October 16, 2014
I have lost track of how much time I have spent traveling in the last few days. It has been two days since we left the relentless rain of Alaska's wettest season in 104 years. A late night ferry ride to Juneau, arriving beyond the hour of midnight but in time for gratitude at having a place to land my head before spending the day visiting my dermatologist (who curiously lives in Haines, but only works in Juneau), a bit of shopping before handing my car off to the first of series of repair shops who will pass my car off to subsequent shops for subsequent repairs in my absence over the next ten days. And we are up at the crack of dawn to begin the dosey-doe of airlines to whisk us off to Charlotte North Carolina.
I have lost track of how much time I have spent travelling when I awake at 6:00 a.m. in North Carolina. I have not yet set my watch, which reminds me it would be 2:00 a.m. in my usual reality. I have slept about four hours after travelling four time zones but my body knows when it is time to get moving (curiously I seem to still be in the minority at the Econolodge) and I have woken up sorting through inventory of camera equipment in my mind and working on how to sort/stage/travel with a very modest array (travelling mode) of one camera body, three lenses, five filters, and one tripod.
We never got our usual road trip accomplished this year, so I decided to explore a place I have never been. I lived on the east coast for about twenty-five years and never drove the fabled Blue Ridge Parkway. As is so often the case, we tend to neglect our own backyards, though from my home of New Hampshire, North Carolina did not feel like a backyard, but coming from Alaska, my sense of scale has been redefined. There is a chance for splendid foliage and waterfalls. We missed a large measure of autumn in Alaska this year due to winds and weather stripping the trees as soon as they turned. Most importantly, it is a chance to visit a new best friend. I recently rekindled a close friendship with Elaine at my brother's wedding, where we took great solace in each others company being two of the very few straight people at a gay wedding. (Ironically, this straight fellow was the only guy in a skirt (kilt), too!)

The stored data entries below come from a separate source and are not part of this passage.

DFT results

crystal  space group  case  functional  remark  result
Ta5Ti3C8  C222  substitutional Mg impurity at the Ti site (site 2 of 2), on 1 of 6 sublattice sites  r²SCAN+D3(BJ)-ATM+SOC  doubtful: it includes the strain energy of another functional's geometry  substitution energy 2.77 eV
V2CrCo  P4/mmm  -  DFT-PBEsol  -  lattice constant a 2.874 Å; lattice constant c 5.664 Å
Sc2In3  P4/m  -  DFT-PBEsol  -  density of states within about 0.4 eV of the Fermi level 0.702 states/eV per atom
BaPt4In  F-43m  neutral In-on-Pt antisite, relative to the pure elements, supercell of 24 atoms  DFT-r2SCAN  -  formation energy 0.16 eV
NbMo  Fd-3m  (110) surface, 9.0 Å film  DFT-r2SCAN  -  surface energy 2.64 J/m2
Pd5Se  C2/m  (100) facet, 15.4-Å-thick slab  r²SCAN+SOC  -  density of states within about 0.2 eV of the Fermi level 0.887 states/eV per atom
TaIr  Pmma  substitutional Ge impurity at the Ir site (site 1 of 2), on 1 of 12 sublattice sites  DFT-r2SCAN  -  substitution energy 1.26 eV
BaMg2P2  I4/mmm  Se substituting for P, 1 in 18  PET-OMat-S (machine-learned potential)  -  substitution energy -0.90 eV
La3Cu  Imm2  (100) facet, 7.2-Å-thick slab  HISS  -  density of states within about 0.2 eV of the Fermi level 0.753 states/eV per atom
TaNb2Si2  P4/mbm  (101) surface, 12.3 Å film  DFT-HSE06  doubtful: it includes the strain energy of another functional's geometry  surface energy 2.71 J/m2
BaYZn2Ge2  -  (11-20)-oriented film, ~8 Å thick, indexed on the ordered crystal's axes  DFT-PBEsol  -  lattice constant a 7.334 Å; lattice constant b 8.831 Å; mean distance to the nearest neighbour 2.678 Å; height between the outermost atoms 6.687 Å
Ba2Mg6In  C2/m  (100) facet, 15.9-Å-thick slab  DFT-HSE06  -  calculated band gap 0.00 eV
Sr2Pd3GaGe4  C222  substitutional K impurity at the Sr site, on 1 of 6 sublattice sites  PET-OMAD-S (machine-learned potential)  -  substitution energy 1.85 eV
B3N2P  I-4m2  -  r²SCAN+D3(BJ)-ATM  -  calculated band gap 1.60 eV
RbKSe5  Cm  (010) surface, 16.8 Å film  DFT-r2SCAN  -  electron affinity 3.49 eV
Bi2Sb2S3Te3  -  substitutional Cd impurity at the Bi site in a sheet, on 1 of 4 sublattice sites  DFT-HSE06  doubtful  work function 5.52 eV
WMo2VSe8  Pmm2  -  r²SCAN+rVV10  -  density of states within about 0.4 eV of the Fermi level 0.345 states/eV per atom
Hf4InTe8  R-3m  neutral Hf vacancy (site 2 of 2), 26-atom cell, from the pure elements  DFT-HSE06  doubtful: it includes the strain energy of another functional's geometry  formation energy 4.42 eV
OII-HfO2  -  substitutional Cu impurity at the Hf site, Cu doping level: 25%  SCAN  -  net spin moment of the cell 1.004 μB; largest spin moment on one atom 0.564 μB
In4AlAs5  I-4  -  DFT-HSE06  -  calculated band gap 0.85 eV
CoNiGe  Pmc21  neutral Ni vacancy (next to 4 Co, 5 Ge and 4 Ni), 24-atom cell  DFT-PBEsol  -  mean outward shift of the defect site's first shell of neighbours -0.032 Å; largest shift of a host atom 0.229 Å
Nb5Pd4As4  I4/m  (110) surface, 7.4 Å film  DFT-HSE06  -  calculated band gap 0.00 eV
V6SiC3  P21/m  neutral missing vanadium atom (site 3 of 6), 40 atoms per supercell  DFT-HSE06  -  density of states within about 0.4 eV of the Fermi level 0.420 states/eV per atom
Ge3Si11C2  P1  B substituting for C (next to 4 Si), 1 in 4  r²SCAN+SOC  doubtful: it includes the strain energy of another functional's geometry  substitution energy -0.90 eV
Hf4RhAu  P4/mmm  substitutional Y impurity at the Hf site (13-fold site), on 1 of 16 sublattice sites  r²SCAN+SOC  -  density of states within about 0.4 eV of the Fermi level 0.648 states/eV per atom
YZn2Ga2  I4/mmm  -  DFT-HSE06  doubtful: it includes the strain energy of another functional's geometry  formation energy -0.45 eV/atom
PtPdTe3Se  -  two-dimensional structure  BEEF-vdW  -  density of states within about 0.4 eV of the Fermi level 0.501 states/eV per atom
AgTeO3  P21/m  substitutional As impurity at the Te site (6-fold site), on 1 of 8 sublattice sites  DFT-HSE06  -  calculated widest gap near the Fermi level 2.212 eV; calculated gap between filled and empty levels 0.000 eV; net spin moment of the cell 1 μB; largest spin moment on one atom 0.206 μB
ordered As2Te1.5S1.5  Cm  -  r²SCAN+D3(BJ)  -  mean distance from Te to its 3 nearest neighbours 2.770 Å; mean distance from S to its 3 nearest neighbours 2.574 Å
Na2TaNbSe3Te  Cm  -  DFT-r2SCAN  doubtful  electron effective mass 0.52 m_e
ordered Cs0.6Rb0.4I  -  (100)-oriented film, approx. thickness: 8 Å, orientation: {211} (parent cubic basis), substitution: Na for outermost Cs  DFT-HSE06  -  calculated band gap 4.65 eV
CoV  -  (110)-oriented film, thickness ≈ 10 Å, Ru substituted for the outermost Co  DFT-HSE06  -  density of states within about 0.2 eV of the Fermi level 0.455 states/eV per atom; spin polarisation near the Fermi level 19.43 %; largest spin moment on one atom 1.821 μB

It is exciting to once again follow the lens, and getting the boots on new ground. We have never been to Charlotte, and heading toward Asheville and Brevard is all new terrain to explore. It will be an adventure, which I am always up for, but by definition adventures have no guarantee of success, risk the chance of failure, and entail the possibility of infinite surprises. These things are not on my bucket list, but the list has an uncanny tendency to generate itself. Besides, it is NOT a bucket list, it is living life. (I actually refuse to have a "bucket list". I plan to live forever, and so far, so good.) There was a sense of excitement getting off the plane knowing it is a new airport, even though it looks like a lot of other airports, and bears an uncanny resemblance to LAX.
.... photos shared by Elaine on my timeline in Facebook show swollen and raging falls in the Pisgah National Forest due to recent rains, and foliage in full force at low elevations. Will the rivers be too swollen? Have we overshot the peak time for foliage? Is there a chance of failure?
... at 6 a.m. I am wondering, where is the sun?
... at 7 a.m. I am wondering, where is the sun?
We arrive in Brevard & Elaine's wonderful home in Connesstee Falls. It is fun to see new trees and hear new birds. It is a bit late in the day and we enjoy just sitting down and visiting and catching up, but eventually we get up and out and make a short jaunt to see some of the local sights. We visit Hooker Falls in Dupont State Recreational Forest and Atagahi Lake. I am relieved to see the water is clean and the leaves are colorful. After a wonderful supper, I finally get a full night's sleep.